Selma ~ A Capsule Movie Review by Allen Kopp
In the American South of the 1960s, black citizens were guaranteed the right to vote but were systematically denied the right to register to vote by a system controlled by white officials. (If you can’t register, you can’t vote.) The new movie, Selma, is about the struggle to right this wrong and about the symbolic fifty-mile protest march from Selma to Montgomery that galvanized the country’s attention.
To politicians of the day, suppression of black voters in the South was a political football they preferred to stay away from. When Dr.
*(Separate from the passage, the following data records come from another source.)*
Relaxed structures: KCdCl3

One point defect at a time was put into KCdCl3: Cl vacancy; Cd vacancy. The perfect cell has 40 atoms. Its lattice was held, and the atoms relaxed.

KCdCl3 (Pm-3m), relaxed in PBE (CP2K):
{"group": "Pm-3m", "cell": {"a": 5.287}, "sites": [["Cd", "1b", 0.5, 0.5, 0.5], ["Cl", "3c", 0, 0.5, 0.5], ["K", "1a", 0, 0, 0]]}

A neutral Cl vacancy in KCdCl3 (Pm-3m), 40-atom cell, relaxed in PBEsol (VASP):
{"group": "P4/mmm", "cell": {"a": 10.315, "c": 10.315}, "sites": [["Cd", "2g", 0, 0, 0.2562], ["Cd", "2h", 0.5, 0.5, 0.2472], ["Cd", "4i", 0, 0.5, 0.2484], ["Cl", "1b", 0, 0, 0.5], ["Cl", "1c", 0.5, 0.5, 0], ["Cl", "1d", 0.5, 0.5, 0.5], ["Cl", "2e", 0, 0.5, 0.5], ["Cl", "2f", 0, 0.5, 0], ["Cl", "8s", 0, 0.2422, 0.2091], ["Cl", "8t", 0.2481, 0.5, 0.2619], ["K", "4j", 0.2514, 0.2514, 0], ["K", "4k", 0.2763, 0.2763, 0.5]]}

A neutral Cl vacancy in KCdCl3 (Pm-3m), 40-atom cell, relaxed in PBE (CP2K):
{"group": "P4/mmm", "cell": {"a": 10.574, "c": 10.574}, "sites": [["Cd", "2g", 0, 0, 0.2566], ["Cd", "2h", 0.5, 0.5, 0.2469], ["Cd", "4i", 0, 0.5, 0.2484], ["Cl", "1b", 0, 0, 0.5], ["Cl", "1c", 0.5, 0.5, 0], ["Cl", "1d", 0.5, 0.5, 0.5], ["Cl", "2e", 0, 0.5, 0.5], ["Cl", "2f", 0, 0.5, 0], ["Cl", "8s", 0, 0.2409, 0.2068], ["Cl", "8t", 0.2473, 0.5, 0.2639], ["K", "4j", 0.2494, 0.2494, 0], ["K", "4k", 0.2761, 0.2761, 0.5]]}

A neutral Cd vacancy in KCdCl3 (Pm-3m), 40-atom cell, relaxed in PBEsol (VASP):
{"group": "Pm-3m", "cell": {"a": 10.315}, "sites": [["Cd", "1b", 0.5, 0.5, 0.5], ["Cd", "3c", 0, 0.5, 0.5], ["Cd", "3d", 0, 0, 0.5], ["Cl", "6e", 0, 0, 0.2593], ["Cl", "6f", 0.2505, 0.5, 0.5], ["Cl", "12h", 0, 0.2528, 0.5], ["K", "8g", 0.232, 0.232, 0.232]]}

A neutral Cd vacancy in KCdCl3 (Pm-3m), 40-atom cell, relaxed in PBE (CP2K):
{"group": "Pm-3m", "cell": {"a": 10.574}, "sites": [["Cd", "1b", 0.5, 0.5, 0.5], ["Cd", "3c", 0, 0.5, 0.5], ["Cd", "3d", 0, 0, 0.5], ["Cl", "6e", 0, 0, 0.2615], ["Cl", "6f", 0.2508, 0.5, 0.5], ["Cl", "12h", 0, 0.2534, 0.5], ["K", "8g", 0.2325, 0.2325, 0.2325]]}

Martin Luther King (David Oyelowo) seeks the help of the sitting president, Lyndon Johnson (Tom Wilkinson, the actor who seems to be able to play any part, from Ben Franklin to a transgendered woman), he (Johnson) wants to defer the matter to a future time, believing the country has more pressing problems, such as the Vietnam War and poverty. The demagogic governor of Alabama, George Wallace (a snarling Tim Roth), seems unable to effectively deal with racial issues in his state. He wants the president to handle the matter, while the president dresses Wallace down for not handling it on a state level. When the protesters, mostly black but some white, attempt to cross the bridge over the Alabama River, led by Dr. King, there is a bloody melee with an all-white police force. When the story and its accompanying images are beamed across the national airwaves, people everywhere are suddenly paying attention to what is happening in the South and waiting for what happens next.
Of course, the focus of Selma is Dr. Martin Luther King, his life and struggles. In the many scenes between him and his wife, we sense a tension between them and get the impression that their marriage is not all it should be. (These interior scenes are, for some reason, grungy-looking and dark.) Dr. King’s well-publicized marital infidelities are played down. (The couple’s children are nonentities, mentioned in passing and seen only from a distance.) Dr. King seems to not know that the FBI is snooping on him, listening in on his private conversations, seeking to destroy his family and his life. Once again, J. Edgar Hoover’s FBI is the villain.
Selma is a history lesson wrapped up as mainstream entertainment. How historically accurate is it? Only those who were there and remember the events as they happened can say for sure. What is known is that President Johnson signed into law in 1965 the Voting Rights Act that prohibits racial discrimination in voting.